Yago Olaizola, expert in physics and optoelectronics, spoke to us about this brilliant technology in honour of the Nobel Prize in Physics being awarded to the inventors of the white LED
The United Nations has proclaimed 2015 as the International Year of Light in order to highlight “the importance of light-based technologies in promoting sustainable development and offering solutions to global challenges in energy, education, agriculture and health.” It may not be a mere coincidence, then, that two of the 2014 Nobel Prizes, announced recently, were awarded to the inventors of super-resolved fluorescence microscopy (Chemistry) and to the inventors of the blue LED (Physics).

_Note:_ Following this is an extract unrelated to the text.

Relaxed crystal structures

CoSnWO6 (P42nm), relaxed in r2SCAN+U:
{"group": "P4_2nm", "cell": {"a": 4.718, "c": 9.243}, "sites": [["Co", "2a", 0, 0, 0.994], ["Sn", "2a", 0, 0, 0.324], ["W", "2a", 0, 0, 0.6622], ["O", "4c", 0.3107, 0.3107, 0.0016], ["O", "4c", 0.3045, 0.3045, 0.3107], ["O", "4c", 0.289, 0.289, 0.6632]]}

The invention of the blue LED led to the creation of the white LED, which is clearly having a positive effect on society. LED lighting is already a reality, and the possibilities for the development of new products, technologies and designs that capitalise on the potential of these new light sources are creating significant economic benefit, changing the classic paradigms established by traditional light sources.
This would have not been possible without the participation of the scientists who were awarded with the Nobel Prize in Physics–Nakamura, Akasaki and Amano–who developed the technology that made it possible to manufacture a new material (gallium nitride) that caused light to emit from a PN diode. The specific contribution that was recognized by the Nobel Committee was their development of a novel technique for chemical vapour deposition (CVD), making it possible to grow large quantities of gallium nitride monocrystals on sapphire, to obtain efficient p-type doping, and to develop an industrial process for mass production. This led to the creation of the first blue LED, the ultraviolet LED, the blue laser (used in Blu-ray players), and the white LED.
These scientists' success story is to be admired. Because of their brilliant and focused investigation, they were able to beat the multinational companies Sony and Philips in the race towards the white LED. Thanks to these three researchers, we now have a more efficient, compact, ecological and reliable light source.